215 F. Supp. 3d 844
N.D. Cal.2016Background
- Plaintiffs Cheryl Fillekes and Robert Heath sued Google under the ADEA alleging a company-wide pattern or practice of refusing to hire applicants age 40+ for technical roles (SWE, SRE, SysEng).
- Fillekes alleged multiple in-person interviews (2007–2014) with no hire and submitted declarations from seven other applicants plus statistical and administrative-complaint evidence; she sought conditional certification of a nationwide collective (post-August 13, 2010).
- Heath sought to partially join Fillekes’ motion but proposed a broader class definition that would cover all applicants 40+ rejected since Google’s alleged discriminatory practice began (potentially up to ~630,000 people); he submitted only his own declaration and internet-post materials.
- The court applied the two-step FLSA/ADEA collective-action framework and the lenient notice-stage standard for conditional certification (plaintiffs must make a modest factual showing that putative class members are similarly situated).
- The court overruled Google’s evidentiary objections (permissive treatment of hearsay and relaxed evidentiary rules at notice stage) and granted Fillekes’ motion for conditional certification of a limited collective; it denied Heath’s joinder/motion as his class was overbroad and unsupported.
Issues
| Issue | Plaintiff's Argument | Defendant's Argument | Held |
|---|---|---|---|
| Whether the lenient notice-stage ADEA/FLSA standard applies | Fillekes: apply traditional two-step FLSA notice-stage test | Google: apply a more rigorous, modified Rule 23–type analysis | Court: apply lenient notice-stage two-step standard |
| Whether Fillekes made the modest factual showing to conditionally certify a collective | Fillekes: declarations, statistics, recruiter remarks show common plan/pattern | Google: evidence shows EEO policies, individualized inquiries, and contradictory employer records | Court: Fillekes met the lenient notice-stage standard; conditional certification granted |
| Whether Heath’s proposed collective is similarly situated and proper for conditional certification | Heath: join most of Fillekes’ motion but propose broader applicant-based class; asked court not to analyze similarly situated requirement now | Google: Heath’s class is overbroad and includes unqualified applicants; Heath not similarly situated | Court: Heath’s class is overbroad and unsupported; conditional certification denied |
| Scope and mechanics of notice (class list, timing, method) | Plaintiffs: proposed 15-day production and email notice via third party | Google: 15-day deadline burdensome; lacks applicant age data; meet-and-confer for notice details | Court: ordered parties to meet-and-confer and provide status; did not adopt Plaintiffs’ unilateral timing request |
Key Cases Cited
- Hoffmann-La Roche Inc. v.
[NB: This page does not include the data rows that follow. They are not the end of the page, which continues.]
C 6.055 5.885 18.511
C 7.519 6.274 18.465
H 7.661 7.292 18.835
C -2.199 9.395 18.756
H -1.582 10.273 18.957
H 8.105 5.589 19.081
H -3.225 9.614 19.06
C 10.004 0.413 19.395
H -1.825 8.572 19.369
H 9.262 1.206 19.511
H 5.674 5.933 19.537
H 5.226 8.655 19.461
H 3 10.707 19.477
H 5.409 9.046 20.068
H 10.723 0.493 20.213

A slab (C12H30O75Ti36), relaxed in r2SCAN+rVV10 with the first 47 atoms held:
153
Lattice="13 0 0 -6.5 11.2583 0 0 0 30" pbc="T T F"
O 7.145 3.862 6
O -3.152 5.491 6.403
O 4.19 3.112 6.476
O 3.922 0.177 6.751
Ti 8.773 4.061 6.781
O -2.293 8.465 6.923
O 9.6 2.466 7.042
Ti 5.65 3.967 7.07
Ti -2.344 6.75 7.475
Ti 3.905 1.723 7.724
O 5.365 5.664 7.66
Ti -2.189 10.043 7.885
O -0.652 6.258 7.987
Ti 9.406 1.253 8.396
O 8.118 4.448 8.43
O 4.618 8.38 8.356
O 4.009 11.092 8.418
O 5.609 2.754 8.466
O 7.615 0.843 8.588
O 2.293 1.978 8.579
O -0.467 9.516 8.633
O -3.709 9.711 8.83
Ti 5.281 6.845 9.042
O 4.681 0.531 9.054
O -3.212 6.684 9.059
O 7.301 7.459 9.077
O 1.489 4.777 9.332
O 6.505 10.214 9.357
Ti 4.756 9.804 9.48
Ti 6.247 1.338 9.596
Ti 8.244 5.801 9.605
Ti 0.101 5.889 9.558
Ti -5.105 9.102 9.731
O 9.809 2.031 9.945
O 3.756 6.204 9.909
Ti 1.299 1.832 10.098
Ti 0.307 9.35 10.187
O 2.165 9.78 10.227
O -0.526 1.768 10.281
O 6.402 5.481 10.282
O 0.693 7.411 10.531
Ti 2.87 4.807 10.566
O -1.097 5.112 10.661
O 4.293 3.589 10.766
O 5.373 8.192 10.752
O -0.17 11.157 10.923
O 1.778 0.325 10.963
O 6.796 2.591 11.057
O 8.905 5.026 11.148
Ti 10.99 1.401 11.189
O 1.8 3.08 11.329
O -1.363 8.972 11.31
O 4.397 10.714 11.268
Ti 5.805 4.265 11.445
O -4.401 8.733 11.429
Ti -2.447 4.917 11.818
Ti 2.669 10.093 11.946
O 10.709 3.038 12.14
O 1.998 5.453 12.131
O 8.793 0.7 12.172
Ti -2.841 8.59 12.291
O 4.715 5.635 12.406
Ti 1.482 7.274 12.381
Ti 5.057 7.556 12.377
O 3.146 8.174 12.436
O 0.944 9.398 12.423
O -2.459 6.751 12.507
Ti 2.201 0.139 12.724
Ti 7.478 1.836 12.652
Ti -0.71 10.451 12.66
O -2.682 10.56 12.765
O 6.824 7.039 12.974
O 11.939 1.188 13.076
Ti 1.886 3.495 13.19
O 6.362 3.927 13.311
O 6.192 0.831 13.37
O 2.268 1.715 13.531
O 5.482 9.014 13.525
O -5.528 10.376 13.603
O -2.231 4.726 13.783
O 0.572 7.064 13.842
Ti -1.436 2.968 13.867
O 0.278 3.586 13.975
Ti 7.359 8.396 13.977
Ti 5.485 10.851 13.995
O 8.411 2.609 14.107
O -3.706 8.188 14.065
O -1.032 9.267 14.12
Ti 4.785 5 14.228
O 3.543 10.627 14.18
O 3.251 4.086 14.269
Ti -2.943 6.413 14.342
O 4.425 6.705 14.793
O 8.53 5.652 14.923
Ti 7.499 4.156 14.983
Ti -0.14 8.248 15.264
O 10.822 2.411 15.403
O 12.541 -0.001 15.628
H 5.087 0.347 15.571
O 7.841 0.38 15.629
O -1.559 6.666 15.568
O 5.924 4.62 15.681
O 6.856 8.096 15.69
O 1.513 8.915 15.661
Ti 9.082 1.895 15.78
Ti 2.829 10.136 15.78
H 1.634 1.719 15.877
H 5.641 1.986 15.944
H 0.585 5.091 15.912
H -5.099 10.519 16.061
Ti 5.159 7.646 16.2
C 5.561 0.967 16.33
O 8.243 3.259 16.509
H -1.843 4.863 16.536
O 4.148 9.12 16.522
H -2.671 9.832 16.475
C -5.857 11.172 16.509
C 6.905 0.409 16.737
C -1.298 5.8 16.692
C 1.229 1.282 16.789
C 0.188 5.546 16.819
O -0.943 8.797 16.843
O 9.761 0.433 17.015
H 0.736 6.471 17.033
H -2.903 8.165 16.982
H 0.29 10.644 17.104
H 4.915 1.002 17.211
H 0.478 1.961 17.196
C -2.286 9.06 17.157
H 6.797 10.682 17.425
H 2.04 1.187 17.515
H 7.891 6.196 17.461
H 7.33 1.007 17.552
H -1.694 6.294 17.584
H 11.533 1.244 17.651
H 0.373 4.874 17.659
O 5.262 6.742 17.73
C 10.746 0.59 18.034
H 5.897 4.843 18.121
H 4.68 10.866 18.234
C 6.039 5.856 18.509
C 7.507 6.231 18.482
C -2.428 9.5 18.601
H -3.475 9.715 18.828
H -1.841 10.399 18.793
H 7.656 7.241 18.871
H 9.662 2.151 19.06
H 8.081 5.531 19.093
C 10.106 1.176 19.275
H -2.082 8.716 19.277
H 5.648 5.894 19.533
H 9.324 0.517 19.655
H 10.856 1.308 20.058

A slab (C10H26O74Ti36), relaxed in r2SCAN+rVV10 with the first 47 atoms held:
146
Lattice="13 0 0 -6.5 11.2583 0 0 0 30" pbc="T T F"
O 7.145 3.862 6
O -3.152 5.491 6.403
O 4.19 3.112 6.476
O 3.922 0.177 6.751
Ti 8.773 4.061 6.781
O -2.293 8.465 6.923
O 9.6 2.466 7.042
Ti 5.65 3.967 7.07
Ti -2.344 6.75 7.475
Ti 3.905 1.723 7.724
O 5.365 5.664 7.66
Ti -2.189 10.043 7.885
O -0.652 6.258 7.987
Ti 9.406 1.253 8.396
O 8.118 4.448 8.43
O 4.618 8.38 8.356
O 4.009 11.092 8.418
O 5.609 2.754 8.466
O 7.615 0.843 8.588
O 2.293 1.978 8.579
O -0.467 9.516 8.633
O -3.709 9.711 8.83
Ti 5.281 6.845 9.042
O 4.681 0.531 9.054
O -3.212 6.684 9.059
O 7.301 7.459 9.077
O 1.489 4.777 9.332
O 6.505 10.214 9.357
Ti 4.756 9.804 9.48
Ti 6.247 1.338 9.596
Ti 8.244 5.801 9.605
Ti 0.101 5.889 9.558
Ti -5.105 9.102 9.731
O 9.809 2.031 9.945
O 3.756 6.204 9.909
Ti 1.299 1.832 10.098
Ti 0.307 9.35 10.187
O 2.165 9.78 10.227
O -0.526 1.768 10.281
O 6.402 5.481 10.282
O 0.693 7.411 10.531
Ti 2.87 4.807 10.566
O -1.097 5.112 10.661
O 4.293 3.589 10.766
O 5.373 8.192 10.752
O -0.17 11.157 10.923
O 1.778 0.325 10.963
O 6.798 2.598 11.051
Ti 10.992 1.411 11.193
O 8.914 5.042 11.154
O 1.799 3.08 11.33
O -1.351 8.97 11.336
O 4.393 10.723 11.265
Ti 5.803 4.267 11.445
O -4.42 8.728 11.428
Ti -2.441 4.927 11.829
Ti 2.666 10.107 11.947
O 2.003 5.457 12.121
O 8.779 0.698 12.171
O 10.693 3.05 12.154
Ti -2.86 8.589 12.28
O 4.71 5.638 12.398
Ti 1.499 7.266 12.354
Ti 5.063 7.557 12.379
O 3.143 8.164 12.424
O 0.946 9.383 12.433
O -2.45 6.762 12.515
Ti 7.462 1.841 12.649
Ti 2.214 0.141 12.723
Ti -0.708 10.441 12.685
O -2.679 10.54 12.774
O 6.821 7.034 12.978
O 11.951 1.207 13.063
Ti 1.892 3.485 13.195
O 6.352 3.929 13.309
O 6.167 0.846 13.355
O 2.294 1.713 13.534
O 5.492 9.024 13.511
O -5.518 10.384 13.599
O -2.188 4.758 13.801
O 0.576 6.97 13.824
Ti -1.44 2.98 13.876
O 0.288 3.568 13.977
O -3.71 8.203 14.047
Ti 7.354 8.399 13.976
Ti 5.507 10.87 13.978
O 8.396 2.615 14.1
O 3.571 10.654 14.15
Ti 4.777 5.015 14.222
O -0.981 9.348 14.223
O 3.247 4.098 14.27
Ti -2.942 6.435 14.352
O 4.418 6.727 14.771
O 8.529 5.652 14.908
Ti 7.488 4.166 14.977
Ti -0.023 8.185 15.157
O 10.799 2.421 15.397
H 5.038 0.442 15.515
O 1.598 8.927 15.511
O 12.547 0.027 15.61
O 7.834 0.364 15.609
O -1.624 6.827 15.615
O 5.917 4.649 15.673
O 6.854 8.091 15.685
Ti 2.867 10.159 15.75
Ti 9.057 1.899 15.774
H 1.631 1.759 15.886
H 0.02 4.744 16.024
H 5.675 2.006 16.057
H -5.091 10.562 16.067
Ti 5.152 7.65 16.194
C 5.544 0.957 16.329
O 8.211 3.253 16.507
O 4.177 9.145 16.511
C -5.86 11.209 16.506
C 6.856 0.292 16.676
H -2.365 5.236 16.718
C 1.208 1.325 16.791
C -1.569 5.988 16.796
C -0.218 5.325 16.915
H -0.301 8.306 16.875
H 0.19 10.489 16.898
O 9.745 0.455 17.01
H 0.562 6.075 17.07
H 4.903 0.926 17.214
H 0.442 2.001 17.175
H 6.784 10.717 17.417
H 2.002 1.243 17.536
H 7.823 6.103 17.502
H 7.285 0.747 17.578
H 11.526 1.267 17.62
H -1.778 6.637 17.648
O 5.219 6.739 17.719
H -0.215 4.658 17.779
C 10.735 0.633 18.023
H 5.767 4.812 18.107
H 4.658 10.91 18.25
C 5.94 5.815 18.508
C 7.421 6.133 18.516
H 7.601 7.128 18.929
H 9.672 2.235 19.007
H 7.956 5.399 19.122
C 10.105 1.26 19.248
H 5.527 5.86 19.522
H 9.315 0.623 19.648
H 10.858 1.404 20.025

A slab (C10H26O74Ti36), relaxed in r2SCAN+rVV10 with the first 47 atoms held:
146
Lattice="13 0 0 -6.5 11.2583 0 0 0 30" pbc="T T F"
O 7.145 3.862 6
O -3.152 5.491 6.403
O 4.19 3.112 6.476
O 3.922 0.177 6.751
Ti 8.773 4.061 6.781
O -2.293 8.465 6.923
O 9.6 2.466 7.042
Ti 5.65 3.967 7.069
Ti -2.344 6.75 7.476
Ti 3.905 1.723 7.724
O 5.365 5.664 7.66
Ti -2.189 10.043 7.885
O -0.652 6.258 7.987
Ti 9.406 1.253 8.396
O 8.118 4.448 8.43
O 4.618 8.38 8.356
O 4.009 11.092 8.418
O 5.609 2.754 8.466
O 7.615 0.843 8.588
O 2.293 1.978 8.579
O -0.467 9.516 8.633
O -3.709 9.711 8.83
Ti 5.281 6.845 9.042
O 4.681 0.531 9.054
O -3.212 6.684 9.059
O 7.301 7.459 9.077
O 1.489 4.777 9.332
O 6.505 10.214 9.358
Ti 4.756 9.804 9.48
Ti 6.247 1.338 9.596
Ti 8.244 5.801 9.605
Ti 0.102 5.889 9.558
Ti -5.104 9.102 9.731
O 9.808 2.031 9.945
O 3.756 6.204 9.909
Ti 1.299 1.832 10.098
Ti 0.307 9.35 10.187
O 2.165 9.78 10.227
O -0.526 1.768 10.281
O 6.402 5.481 10.282
O 0.693 7.411 10.531
Ti 2.87 4.807 10.566
O -1.097 5.112 10.661
O 4.293 3.589 10.766
O 5.373 8.192 10.752
O -0.17 11.157 10.923
O 1.778 0.325 10.963
O 6.798 2.598 11.053
Ti 10.991 1.412 11.193
O 8.913 5.043 11.154
O 1.8 3.08 11.328
O -1.351 8.969 11.334
O 4.393 10.722 11.266
Ti 5.802 4.268 11.446
O -4.417 8.728 11.426
Ti -2.441 4.928 11.829
Ti 2.668 10.104 11.946
O 2.001 5.455 12.121
O 8.781 0.698 12.171
O 10.691 3.05 12.154
Ti -2.859 8.59 12.28
O 4.709 5.639 12.397
Ti 1.498 7.267 12.355
Ti 5.064 7.558 12.38
O 3.143 8.166 12.424
O 0.945 9.383 12.432
O -2.451 6.763 12.515
Ti 7.467 1.84 12.647
Ti 2.213 0.141 12.724
Ti -0.708 10.443 12.683
O -2.678 10.542 12.773
O 6.821 7.035 12.979
O 11.951 1.207 13.063
Ti 1.892 3.49 13.193
O 6.351 3.936 13.312
O 6.17 0.846 13.354
O 2.293 1.715 13.529
O 5.492 9.025 13.512
O -5.518 10.383 13.601
O -2.189 4.758 13.8
O 0.576 6.972 13.823
Ti -1.44 2.981 13.875
O 0.288 3.57 13.975
O -3.711 8.203 14.049
Ti 7.353 8.399 13.98
Ti 5.507 10.87 13.978
O 8.396 2.618 14.098
O 3.57 10.653 14.15
Ti 4.778 5.016 14.222
O -0.985 9.348 14.221
O 3.248 4.097 14.27
Ti -2.942 6.437 14.353
O 4.417 6.729 14.769
O 8.532 5.651 14.913
Ti 7.486 4.168 14.978
Ti -0.028 8.188 15.158
O 10.799 2.423 15.396
H 5.044 0.495 15.502
O 1.595 8.928 15.511
O 12.545 0.026 15.611
O 7.833 0.365 15.609
O -1.622 6.824 15.614
O 5.917 4.654 15.676
O 6.852 8.089 15.687
Ti 2.864 10.159 15.749
Ti 9.056 1.899 15.773
H 1.622 1.764 15.872
H 0.068 4.768 16.006
H 5.69 2.034 16.1
H -5.093 10.567 16.072
Ti 5.149 7.649 16.196
C 5.549 0.978 16.336
O 8.209 3.252 16.506
O 4.174 9.144 16.511
C -5.862 11.216 16.506
C 6.851 0.29 16.673
H -2.32 5.206 16.708
C 1.203 1.335 16.781
C -1.542 5.976 16.788
C -0.174 5.348 16.896
H -0.313 8.32 16.874
H 0.17 10.486 16.876
O 9.744 0.456 17.009
H 0.589 6.119 17.039
H 4.901 0.924 17.215
H 0.436 2.012 17.162
H 6.784 10.73 17.422
H 1.999 1.261 17.525
H 7.806 6.084 17.524
H 7.286 0.723 17.583
H 11.517 1.279 17.627
H -1.763 6.613 17.647
O 5.207 6.737 17.72
H -0.142 4.688 17.766
C 10.732 0.632 18.023
H 5.738 4.804 18.105
H 4.666 10.911 18.238
C 5.914 5.804 18.512
C 7.396 6.112 18.534
H 9.653 2.211 19.026
H 7.579 7.104 18.953
H 7.922 5.372 19.141
C 10.098 1.239 19.256
H 5.491 5.847 19.523
H 9.317 0.588 19.652
H 10.851 1.385 20.033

Sperling, 493 U.S. 165 (1989) (courts have managerial responsibility to oversee joinder and notice in collective actions)
- Leuthold v. Destination Am., Inc., 224 F.R.D. 462 (N.D. Cal. 2004) (describes two-step FLSA/ADEA collective-action approach and notice-stage standard)
- Adams v. Inter-Con Sec. Sys., Inc., 242 F.R.D. 530 (N.D. Cal. 2007) (application of two-step conditional-certification framework)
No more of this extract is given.